DALLAS, TX.- The appearance of the rare $100 1878 Silver Certificate, PCGS Very Fine 35, in Heritage Auction's FUN Currency Platinum Night marks the first time in 30 years that any $100 1878 Silver Certificate has been available to the collecting public, and the first time in four decades since a specimen has appeared at public auction.

The note carries a pre-sale estimate of $150,000-up, possibly a conservative figure considering not one collector in this generation has ever had the opportunity to acquire any note of this type.

"It's an extraordinary opportunity for the hobby to own the finest of only four known and the first of the two privately held examples to reach auction," said Dustin Johnston, Director of Currency Auctions at Heritage. "Fortunately for collectors, this note's grade is commensurate with its rarity."

All of the short-lived Series 1878 Silvers come countersigned. Five Friedberg numbers are listed for this type, but of the five, two remain unknown while two are represented by a single example ensconced in an institutional or government holding. That leaves the Friedberg 337b as the sole collectible example of this type and denomination. While four specimens are reported, two of the four repose in government hands, one in the Smithsonian and a second in the display which can be found in the vaults of the Federal Reserve Bank of San Francisco.

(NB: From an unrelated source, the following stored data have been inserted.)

Relaxed structures from a DFT study of CH3CH2CH3 adsorbed on Ni/Si-terminated NiSi(111)

They can include metastable forms and reference structures, such as a clean host or a free molecule. Learned potentials proposed many of the starting structures, and made any amorphous part.

A slab (C3H8Ni42Si48), relaxed in rev-vdW-DF2 with the first 51 atoms held:
101
Lattice="12.2077 0 0 -3.6401 9.4845 0 0 0 25" pbc="T T F"
Si 10.925 0.632 6
Si 5.643 3.794 6
Si 0.36 6.955 6
Ni 10.224 2.833 6.214
Ni 4.942 5.995 6.214
Ni -0.341 9.156 6.214
Si 5.426 0.475 6.349
Si 0.144 3.637 6.349
Si 7.069 6.798 6.349
Si 1.746 1.488 6.425
Si 8.671 4.65 6.425
Si 3.389 7.811 6.425
Ni 3.874 2.291 6.56
Ni -1.409 5.453 6.56
Ni 5.516 8.614 6.56
Si 8.455 1.331 6.774
Si 3.172 4.492 6.774
Si -2.11 7.654 6.774
Ni 6.365 2.25 7.511
Ni 1.083 5.412 7.511
Ni 8.008 8.573 7.511
Ni -0.119 1.743 7.78
Ni 6.806 4.905 7.78
Ni 1.523 8.066 7.78
Si 9.998 2.662 8.517
Si 4.716 5.824 8.517
Si -0.567 8.985 8.517
Ni 2.372 1.702 8.731
Ni 9.297 4.863 8.731
Ni 4.015 8.025 8.731
Si 6.102 0.357 8.942
Si 4.499 2.505 8.866
Si 0.82 3.518 8.942
Si -0.783 5.667 8.866
Si 7.745 6.68 8.942
Si 6.142 8.828 8.866
Ni 8.229 1.16 9.077
Ni 2.947 4.321 9.077
Ni -2.336 7.483 9.077
Si 0.603 0.2 9.291
Si 7.528 3.361 9.291
Si 2.246 6.522 9.291
Ni 10.721 1.119 10.028
Ni 5.438 4.28 10.028
Ni 0.156 7.441 10.028
Ni 4.236 0.612 10.296
Ni -1.046 3.773 10.296
Ni 5.879 6.934 10.296
Si 2.147 1.531 11.033
Si 9.072 4.692 11.033
Si 3.789 7.854 11.033
Ni 6.724 0.554 11.225
Ni 1.442 3.716 11.227
Ni 8.366 6.879 11.229
Si 8.86 1.344 11.413
Si 3.579 4.503 11.417
Si -1.704 7.666 11.414
Si 5.171 2.364 11.491
Si -0.112 5.525 11.489
Si 6.814 8.691 11.486
Ni 0.382 0.004 11.573
Ni 7.306 3.165 11.573
Ni 2.023 6.325 11.569
Si -0.318 2.225 11.795
Si 6.608 5.385 11.793
Si 1.325 8.547 11.793
Ni 9.765 3.138 12.543
Ni 4.478 6.3 12.549
Ni -0.801 9.461 12.544
Ni 3.285 2.616 12.86
Ni -1.995 5.776 12.857
Ni 4.928 8.94 12.856
Si 6.554 0.29 13.63
Si 1.271 3.456 13.634
Si 8.204 6.611 13.637
Ni 5.719 2.526 13.719
Ni 0.433 5.689 13.719
Ni 7.367 8.851 13.715
Si 0.933 0.046 13.937
Si 7.854 3.198 13.937
Si 2.566 6.364 13.926
Si 9.497 1.244 14.029
Ni -0.5 1.866 13.988
Si 4.214 4.403 14.035
Ni 6.426 5.025 13.986
Si -1.07 7.568 14.032
Ni 1.139 8.19 13.985
Si 4.198 0.909 14.238
Si -1.086 4.069 14.238
Si 5.854 7.232 14.211
H 3.958 7.45 16.186
H 7.072 0.388 16.671
H 8.794 0.03 16.962
H 1.655 8.002 17.064
C 3.817 7.802 17.231
C 4.129 9.293 17.301
H 2.185 6.393 17.602
C 2.397 7.47 17.682
H 4.548 7.235 17.832
H 7.667 0.186 18.331
H 2.239 7.772 18.729

A slab (C3H8Ni42Si48), relaxed in rev-vdW-DF2 with the first 51 atoms held:
101
Lattice="12.2077 0 0 -3.6401 9.4845 0 0 0 25" pbc="T T F"
Si 10.925 0.632 6
Si 5.643 3.794 6
Si 0.36 6.955 6
Ni 10.224 2.833 6.214
Ni 4.942 5.995 6.214
Ni -0.341 9.156 6.214
Si 5.426 0.475 6.349
Si 0.144 3.637 6.349
Si 7.069 6.798 6.349
Si 1.746 1.488 6.425
Si 8.671 4.65 6.425
Si 3.389 7.811 6.425
Ni 3.874 2.291 6.56
Ni -1.409 5.453 6.56
Ni 5.516 8.614 6.56
Si 8.455 1.331 6.774
Si 3.172 4.492 6.774
Si -2.11 7.654 6.774
Ni 6.365 2.25 7.511
Ni 1.083 5.412 7.511
Ni 8.008 8.573 7.511
Ni -0.119 1.743 7.78
Ni 6.806 4.905 7.78
Ni 1.523 8.066 7.78
Si 9.998 2.662 8.517
Si 4.716 5.824 8.517
Si -0.567 8.985 8.517
Ni 2.372 1.702 8.731
Ni 9.297 4.863 8.731
Ni 4.015 8.025 8.731
Si 6.102 0.357 8.942
Si 4.499 2.505 8.866
Si 0.82 3.518 8.942
Si -0.783 5.667 8.866
Si 7.745 6.68 8.942
Si 6.142 8.828 8.866
Ni 8.229 1.16 9.077
Ni 2.947 4.321 9.077
Ni -2.336 7.483 9.077
Si 0.603 0.2 9.291
Si 7.528 3.361 9.291
Si 2.246 6.522 9.291
Ni 10.721 1.119 10.028
Ni 5.438 4.28 10.028
Ni 0.156 7.441 10.028
Ni 4.236 0.612 10.296
Ni -1.046 3.773 10.296
Ni 5.879 6.934 10.296
Si 2.147 1.531 11.033
Si 9.072 4.692 11.033
Si 3.789 7.854 11.033
Ni 6.724 0.555 11.224
Ni 1.442 3.716 11.226
Ni 8.365 6.879 11.231
Si 8.86 1.344 11.414
Si 3.579 4.502 11.416
Si -1.705 7.665 11.414
Si 5.171 2.364 11.491
Si -0.11 5.525 11.489
Si 6.814 8.692 11.482
Ni 0.383 0.004 11.573
Ni 7.306 3.165 11.573
Ni 2.024 6.326 11.572
Si -0.318 2.225 11.795
Si 6.608 5.385 11.793
Si 1.326 8.547 11.793
Ni 9.765 3.137 12.544
Ni 4.476 6.298 12.546
Ni -0.8 9.46 12.542
Ni 3.285 2.616 12.859
Ni -1.994 5.774 12.857
Ni 4.929 8.941 12.855
Si 6.554 0.291 13.628
Si 1.272 3.456 13.633
Si 8.206 6.606 13.64
Ni 5.719 2.526 13.719
Ni 0.434 5.688 13.72
Ni 7.369 8.848 13.709
Si 0.935 0.044 13.936
Si 7.854 3.199 13.937
Si 2.567 6.364 13.937
Si 9.498 1.243 14.032
Ni -0.499 1.864 13.987
Si 4.213 4.404 14.037
Ni 6.425 5.023 13.987
Si -1.069 7.567 14.031
Ni 1.141 8.188 13.984
Si 4.198 0.908 14.235
Si -1.085 4.067 14.237
Si 5.855 7.228 14.197
H 4.196 7.812 16.245
H 7.335 0.761 16.712
H 2.286 9.214 17.057
H 6.099 9.28 17.052
C 4.215 8.207 17.284
C 3.318 9.439 17.364
H 6.293 7.603 17.608
C 5.657 8.497 17.69
H 3.802 7.399 17.911
H 6.928 0.352 18.391
H 5.707 8.853 18.731

A slab (C3H8Ni42Si48), relaxed in rev-vdW-DF2 with the first 51 atoms held:
101
Lattice="12.2077 0 0 -3.6401 9.4845 0 0 0 25" pbc="T T F"
Si 10.925 0.632 6
Si 5.643 3.794 6
Si 0.36 6.955 6
Ni 10.224 2.833 6.214
Ni 4.942 5.995 6.214
Ni -0.341 9.156 6.214
Si 5.426 0.475 6.349
Si 0.144 3.637 6.349
Si 7.069 6.798 6.349
Si 1.746 1.488 6.425
Si 8.671 4.65 6.425
Si 3.389 7.811 6.425
Ni 3.874 2.291 6.56
Ni -1.409 5.453 6.56
Ni 5.516 8.614 6.56
Si 8.455 1.331 6.774
Si 3.172 4.492 6.774
Si -2.11 7.654 6.774
Ni 6.365 2.25 7.511
Ni 1.083 5.412 7.511
Ni 8.008 8.573 7.511
Ni -0.119 1.743 7.78
Ni 6.806 4.905 7.78
Ni 1.523 8.066 7.78
Si 9.998 2.662 8.517
Si 4.716 5.824 8.517
Si -0.567 8.985 8.517
Ni 2.372 1.702 8.731
Ni 9.297 4.863 8.731
Ni 4.015 8.025 8.731
Si 6.102 0.357 8.942
Si 4.499 2.505 8.866
Si 0.82 3.518 8.942
Si -0.783 5.667 8.866
Si 7.745 6.68 8.942
Si 6.142 8.828 8.866
Ni 8.229 1.16 9.077
Ni 2.947 4.321 9.077
Ni -2.336 7.483 9.077
Si 0.603 0.2 9.291
Si 7.528 3.361 9.291
Si 2.246 6.522 9.291
Ni 10.721 1.119 10.028
Ni 5.438 4.28 10.028
Ni 0.156 7.441 10.028
Ni 4.236 0.612 10.296
Ni -1.046 3.773 10.296
Ni 5.879 6.934 10.296
Si 2.147 1.531 11.033
Si 9.072 4.692 11.033
Si 3.789 7.854 11.033
Ni 6.723 0.556 11.229
Ni 1.441 3.716 11.225
Ni 8.367 6.877 11.227
Si 8.861 1.343 11.414
Si 3.577 4.505 11.413
Si -1.703 7.664 11.417
Si 5.171 2.368 11.486
Si -0.112 5.526 11.491
Si 6.813 8.687 11.489
Ni 0.38 0.002 11.568
Ni 7.307 3.166 11.573
Ni 2.024 6.327 11.573
Si -0.318 2.224 11.793
Si 6.607 5.386 11.795
Si 1.326 8.546 11.793
Ni 9.764 3.138 12.543
Ni 4.482 6.3 12.544
Ni -0.804 9.461 12.549
Ni 3.286 2.617 12.856
Ni -1.998 5.777 12.86
Ni 4.93 8.937 12.857
Si 6.561 0.288 13.637
Si 1.271 3.452 13.63
Si 8.196 6.618 13.634
Ni 5.724 2.528 13.715
Ni 0.436 5.688 13.719
Ni 7.358 8.85 13.719
Si 0.923 0.041 13.925
Si 7.858 3.208 13.936
Si 2.571 6.359 13.937
Si 9.495 1.245 14.032
Ni -0.504 1.866 13.984
Si 4.214 4.405 14.03
Ni 6.425 5.028 13.988
Si -1.069 7.565 14.036
Ni 1.142 8.187 13.986
Si 4.211 0.909 14.211
Si -1.085 4.07 14.238
Si 5.839 7.231 14.238
H 2.317 1.136 16.18
H 1.668 3.525 16.678
H 3.407 3.255 16.96
H -0.008 1.566 17.069
C 2.161 1.474 17.227
C 2.397 2.98 17.302
H -3.035 9.467 17.596
C 0.763 1.069 17.681
H 2.923 0.943 17.823
H 2.28 3.346 18.334
H 0.593 1.355 18.73

A slab (C3H8Ni42Si48), relaxed in rev-vdW-DF2 with the first 51 atoms held:
101
Lattice="12.2077 0 0 -3.6401 9.4845 0 0 0 25" pbc="T T F"
Si 10.925 0.632 6
Si 5.643 3.794 6
Si 0.36 6.955 6
Ni 10.224 2.833 6.214
Ni 4.942 5.995 6.214
Ni -0.341 9.156 6.214
Si 5.426 0.475 6.349
Si 0.144 3.637 6.349
Si 7.069 6.798 6.349
Si 1.746 1.488 6.425
Si 8.671 4.65 6.425
Si 3.389 7.811 6.425
Ni 3.874 2.291 6.56
Ni -1.409 5.453 6.56
Ni 5.516 8.614 6.56
Si 8.455 1.331 6.774
Si 3.172 4.492 6.774
Si -2.11 7.654 6.774
Ni 6.365 2.25 7.511
Ni 1.083 5.412 7.511
Ni 8.008 8.573 7.511
Ni -0.119 1.743 7.78
Ni 6.806 4.905 7.78
Ni 1.523 8.066 7.78
Si 9.998 2.662 8.517
Si 4.716 5.824 8.517
Si -0.567 8.985 8.517
Ni 2.372 1.702 8.731
Ni 9.297 4.863 8.731
Ni 4.015 8.025 8.731
Si 6.102 0.357 8.942
Si 4.499 2.505 8.866
Si 0.82 3.518 8.942
Si -0.783 5.667 8.866
Si 7.745 6.68 8.942
Si 6.142 8.828 8.866
Ni 8.229 1.16 9.077
Ni 2.947 4.321 9.077
Ni -2.336 7.483 9.077
Si 0.603 0.2 9.291
Si 7.528 3.361 9.291
Si 2.246 6.522 9.291
Ni 10.721 1.119 10.028
Ni 5.438 4.28 10.028
Ni 0.156 7.441 10.028
Ni 4.236 0.612 10.296
Ni -1.046 3.773 10.296
Ni 5.879 6.934 10.296
Si 2.147 1.531 11.033
Si 9.072 4.692 11.033
Si 3.789 7.854 11.033
Ni 6.724 0.554 11.225
Ni 1.442 3.716 11.227
Ni 8.366 6.879 11.229
Si 8.86 1.343 11.413
Si 3.579 4.503 11.417
Si -1.705 7.666 11.414
Si 5.171 2.364 11.491
Si -0.112 5.525 11.489
Si 6.814 8.691 11.486
Ni 0.382 0.004 11.573
Ni 7.306 3.165 11.573
Ni 2.023 6.325 11.568
Si -0.318 2.225 11.795
Si 6.608 5.385 11.793
Si 1.325 8.547 11.793
Ni 9.764 3.138 12.544
Ni 4.478 6.3 12.549
Ni -0.801 9.461 12.544
Ni 3.285 2.616 12.86
Ni -1.995 5.776 12.857
Ni 4.928 8.939 12.857
Si 6.553 0.29 13.63
Si 1.271 3.456 13.634
Si 8.204 6.611 13.637
Ni 5.718 2.526 13.719
Ni 0.433 5.689 13.719
Ni 7.367 8.851 13.715
Si 0.933 0.046 13.936
Si 7.854 3.197 13.937
Si 2.565 6.365 13.925
Si 9.496 1.244 14.03
Ni -0.501 1.866 13.988
Si 4.214 4.403 14.036
Ni 6.425 5.025 13.986
Si -1.071 7.568 14.032
Ni 1.139 8.189 13.984
Si 4.197 0.909 14.239
Si -1.086 4.069 14.238
Si 5.854 7.231 14.21
H 3.955 7.427 16.174
H 6.919 0.32 16.682
H 8.665 0.075 16.946
H 1.634 7.824 17.09
C 3.807 7.761 17.224
C 4.022 9.27 17.298
H 2.275 6.247 17.607
C 2.418 7.336 17.692
H 4.582 7.239 17.81
H 7.551 0.149 18.332
H 2.257 7.618 18.744

A slab (C3H8Ni42Si48), relaxed in rev-vdW-DF2 with the first 51 atoms held:
101
Lattice="12.2077 0 0 -3.6401 9.4845 0 0 0 25" pbc="T T F"
Si 10.925 0.632 6
Si 5.643 3.794 6
Si 0.36 6.955 6
Ni 10.224 2.833 6.214
Ni 4.942 5.995 6.214
Ni -0.341 9.156 6.214
Si 5.426 0.475 6.349
Si 0.144 3.637 6.349
Si 7.069 6.798 6.349
Si 1.746 1.488 6.425
Si 8.671 4.65 6.425
Si 3.389 7.811 6.425
Ni 3.874 2.291 6.56
Ni -1.409 5.453 6.56
Ni 5.516 8.614 6.56
Si 8.455 1.331 6.774
Si 3.172 4.492 6.774
Si -2.11 7.654 6.774
Ni 6.365 2.25 7.511
Ni 1.083 5.412 7.511
Ni 8.008 8.573 7.511
Ni -0.119 1.743 7.78
Ni 6.806 4.905 7.78
Ni 1.523 8.066 7.78
Si 9.998 2.662 8.517
Si 4.716 5.824 8.517
Si -0.567 8.985 8.517
Ni 2.372 1.702 8.731
Ni 9.297 4.863 8.731
Ni 4.015 8.025 8.731
Si 6.102 0.357 8.942
Si 4.499 2.505 8.866
Si 0.82 3.518 8.942
Si -0.783 5.667 8.866
Si 7.745 6.68 8.942
Si 6.142 8.828 8.866
Ni 8.229 1.16 9.077
Ni 2.947 4.321 9.077
Ni -2.336 7.483 9.077
Si 0.603 0.2 9.291
Si 7.528 3.361 9.291
Si 2.246 6.522 9.291
Ni 10.721 1.119 10.028
Ni 5.438 4.28 10.028
Ni 0.156 7.441 10.028
Ni 4.236 0.612 10.296
Ni -1.046 3.773 10.296
Ni 5.879 6.934 10.296
Si 2.147 1.531 11.033
Si 9.072 4.692 11.033
Si 3.789 7.854 11.033
Ni 6.724 0.554 11.223
Ni 1.442 3.717 11.226
Ni 8.366 6.878 11.227
Si 8.86 1.344 11.414
Si 3.579 4.505 11.415
Si -1.705 7.666 11.414
Si 5.172 2.365 11.49
Si -0.113 5.526 11.491
Si 6.813 8.689 11.489
Ni 0.381 0.005 11.573
Ni 7.306 3.166 11.573
Ni 2.022 6.325 11.568
Si -0.318 2.225 11.795
Si 6.607 5.386 11.795
Si 1.324 8.547 11.794
Ni 9.764 3.139 12.544
Ni -0.802 9.462 12.545
Ni 4.479 6.302 12.551
Ni 3.283 2.617 12.856
Ni -1.998 5.778 12.859
Ni 4.927 8.941 12.856
Si 6.553 0.295 13.626
Si 1.271 3.46 13.633
Si 8.197 6.617 13.634
Ni 5.717 2.53 13.718
Ni 0.432 5.693 13.722
Ni 7.362 8.855 13.717
Si 0.93 0.047 13.937
Si 7.853 3.201 13.938
Si 2.565 6.368 13.925
Si 9.495 1.246 14.032
Ni -0.501 1.87 13.988
Si 4.212 4.403 14.03
Ni 6.424 5.029 13.987
Si -1.073 7.57 14.032
Ni 1.138 8.194 13.988
Si 4.195 0.915 14.235
Si -1.087 4.072 14.238
Si 5.847 7.236 14.23
H 7.626 0.117 16.368
H 3.927 7.026 16.495
H 1.804 8.377 16.755
C 7.096 0.157 17.336
H 6.5 1.082 17.348
C 3.401 7.109 17.464
C 2.591 8.399 17.531
H 2.766 6.216 17.573
H 7.864 0.237 18.121
H 4.173 7.077 18.249
H 2.064 8.459 18.498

The piece offered is considerably the finest of the pair in public hands, with the other example previously having been graded Fine-Very Fine prior to its last public appearance in a 1989 Fixed Price List. This note brings with it a distinguished numismatic pedigree, having been discovered by Dr. Howard Carter as part of the famed Oat Bin Hoard.

It served as the plate example in both the Donlon and Hessler references, and was previously owned back in the 1970's by Dean Oakes and Morey Perlmutter before a single auction appearance in October, 1976, after which it disappeared from public view until its appearance in Heritage Auctions' Jan. 9-14 FUN Currency Auction in Orlando.